See on Scoop.itreNourishment

Trader Joe’s’ former president wants to sell you the food that other stores throw out. Will it work?

From an article found on (link below):

“Last September, a major report from the Natural Resources Defense Council and Harvard Law School squashed the long-standing myth surrounding ‘sell by,’ ‘best by’ and ‘use by’ dates on food. It revealed how those dates, which are mostly unregulated and surprisingly arbitrary, tell the consumer next to nothing about how long a product will stay fresh. Yet 90 percent of Americans are under the mistaken impression that they do—and that they are inviolable – causing us to needlessly throw away food.

“The problem, however, begins even before such food reaches people’s refrigerators: It’s against most supermarkets’ policies (including that of Trader Joe’s) to sell food once it’s aged past these mystical dates. Dana Gunders, who co-authored the NRDC report with Emily Leib, sees Rauch’s project as the logical next step in freeing us from the tyranny of date labels. ‘Just the fact that he’s doing it, I think is a huge proof point to indicate that what we’re calling “expired food” is in fact still good to eat,’ she told Salon.

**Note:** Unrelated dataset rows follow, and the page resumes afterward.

The (101) surface of Fe2IrAl3 in P4/mmm (11.0 Å film) was studied in r2SCAN meta-GGA (remark: doubtful), where its E_vac − EF equals 4.10 eV.
Within DFT (PBEsol), VFe2Pd2Pt4 in Cm (remark: doubtful) is found to have a DOS within ~0.4 eV of EF of 0.752 states/eV per atom, a spin polarization P close to the Fermi level of -31.56 %, a largest atomic spin magnetic moment of 2.838 Bohr magnetons and a mixing enthalpy with respect to Fmmm VFe2Pd6 and Fmmm VFe2Pt6 of -10.35 meV atom⁻¹.
An atomically thin sheet of TeP2O6F2 in P-3 (1-layer slab) was studied in N12-SX, where its calculated minimum direct energy gap equals 5.577 eV.
A Pb_Sn center (site 2 of 2) in ZrTiSn2Se8 in P3m1 (1 of 6 replaced) was studied in DFT-LDA (remark: doubtful: it includes the strain energy of another functional's geometry), where its substitutional energy equals 0.90 eV.
the (0 0 1) Fe2Pd8Al surface in C2/m (d_slab = 17.4 Å) was studied in DFT (PBEsol), where its E_vac − EF equals 4.61 eV.
LaHCl2 in R3m was studied in r2SCAN+D3(BJ), where its calculated largest energy gap near the Fermi level equals 4.610 eV and its calculated HOMO-LUMO gap equals 4.610 eV.
Within HSE06 hybrid DFT, the (1 1 0) V4Mo5 surface in I4/mmm (d_slab = 6.5 Å) (remark: doubtful: it includes the strain energy of another functional's geometry) is found to have a surface energy σ of 3.17 J/m^2.
A V_Zr (q = 0) center in ZrAuZn4 in P6/mmm (36 atoms/cell) was studied in r2SCAN meta-GGA, where its DOS within ~0.4 eV of EF equals 0.366 states/eV per atom.
An atomically thin sheet of HfZrTaS6 in P312 (2L) was studied in rVV10, where its E_vac − EF equals 5.40 eV.
A Te_I center (site 2 of 2) in a sheet of Bi2SSeI2 (1 of 12 replaced) was studied in r2SCAN+D3(BJ), where its cell spin magnetic moment equals 1 Bohr magnetons and its largest atomic spin magnetic moment equals 0.392 Bohr magnetons.
Within DFT (PBEsol), the (10-10) ordered Si0.5Sn0.5 surface in P-3m1 (H-passivated thin film, t = 3.7 Å) is found to have a calculated minimum direct energy gap of 1.581 eV.
Within HSE06+D3(BJ), Ag2RhCl6 in R-3 is found to have a DOS within ~0.4 eV of EF of 0.795 states/eV per atom.
Within r2SCAN+SOC, Au2Ag7 in P-62m is found to have a DOS within ~0.2 eV of EF of 0.242 states/eV per atom.
Within r2SCAN meta-GGA, a V_Fe (q = 0) center (site 2 of 4) in Ti3Fe8Al in R3m (36-atom cell, μi = μi(pure element)) (remark: doubtful: it includes the strain energy of another functional's geometry) is found to have a defect formation enthalpy ΔHf of 2.09 eV.
Within DFT-LDA, the (001) surface of WPd4 in I4/m (5.7 Å film) is found to have an E_vac − EF of 5.07 eV.
CaCu3PdZn2 in Fmm2 was studied in PET-OMAD-S (machine-learned potential), where its modulus of rigidity (Hill average) equals 36.09 GPa, its VRH Young's modulus equals 96.76 GPa, its maximum zone-centre vibrational frequency of the computational cell equals 263.4 cm-1, its mixing enthalpy with respect to I4/mmm CaCu4Zn2 and I4/mmm CaPd4Zn2 equals -25.51 meV atom⁻¹, its Poisson's ratio from the Hill-averaged bulk and shear moduli equals 0.341 and its aggregate compressional wave velocity VP equals 4.447 km s⁻¹.
A Sb_Zn center in wurtzite-derived zinc silicon nitride (1 of 8 replaced) was studied in HSE06 hybrid DFT, where its substitutional energy equals 5.79 eV.
A Te_Se center (site 1 of 4) in 6R-tantalum diselenide (1 of 16 replaced) was studied in rVV10 (remark: doubtful: the cells may differ in a second way, such as a distortion that only some of them made, so their differences needn't come from the stated change), where its DOS within ~0.4 eV of EF equals 0.562 states/eV per atom.
Within MS-PBEl, a V_W (q = 0) center (next to 2 S and 4 Se) in Nb2W2S3Se5 in Pm (24-atom cell, μi = μi(pure element)) (remark: doubtful: it includes the strain energy of another functional's geometry) is found to have a defect formation enthalpy ΔHf of 3.84 eV.
Within DFT-LDA, the (1 1 0) La2OSe2 surface in Cmc21 (d_slab = 16.1 Å) is found to have an electron affinity χ of 3.82 eV.
Mn2Bi3 in R-3c was studied in MACE-MPA-0 (machine-learned potential), where its modulus of rigidity (Hill average) equals 21.72 GPa, its VRH Young's modulus equals 57.02 GPa, its elastic stiffness coefficient c11 equals 68.77 GPa, its elastic stiffness coefficient c12 equals 31.41 GPa, its elastic stiffness coefficient c13 equals 45.21 GPa and its elastic stiffness coefficient c33 equals 85.54 GPa.
Cd substituting for Hg in HgZn2Se3 in Cc (1 in 6) was studied in r2SCAN meta-GGA, where its substitutional energy equals -1.03 eV.
Within GFN1-xTB (tight binding), a Sb_Si center (site 3 of 10) in Si5C in Cm (1 of 30 replaced) is found to have a DOS within ~0.4 eV of EF of 0.230 states/eV per atom.
A15 Nb3Si in Pm-3n was studied in PBEsol+SOC, where its DOS within ~0.4 eV of EF equals 1.102 states/eV per atom.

“Rauch isn’t the first to look at the vast storerooms of perfectly good produce, bound for the trash heap, and see an opportunity. Stanley’s organization, Lovin Spoonfuls, also serves the Boston area, and New York’s City Harvest, to take a prominent example, has been ‘recovering’ surplus food from supermarkets and restaurants and redistributing it to food pantries and soup kitchens since 1982. And as Rauch himself pointed out, a number of high-end retailers already repurpose their unsellable produce as hot, prepared food.

“But Rauch’s focus differs from that of other nonprofit organizations, which are mainly concerned with fixing the broken link between excess food and empty stomachs. For example: Stanley’s ultimate goal for Lovin Spoonfuls, she said, is to put herself out of business—in other words, to solve hunger. ‘We must never forget that food’s not only a commodity,’ she told Salon; more important is its role as a life force. But like it or not, our culture does treat food as a commodity —s something to be coveted and indulged in. Rauch sees that as an advantage.

“Rauch, a capitalist first and foremost, is looking for a market-driven solution to food waste. The store is a nonprofit, but after an initial round of funding gets it started, he intends for it to be self-sustaining. And he expects that supermarkets will work with him, ‘not just because it’s the right thing, not just because they feel bad about throwing it out. All those are true, but also because it’s an underrealized asset’: There’s a federally enhanced tax deduction on the books for restaurants and grocery stores that donate their surplus, which allows them to recover up to 50 percent of their lost margin.”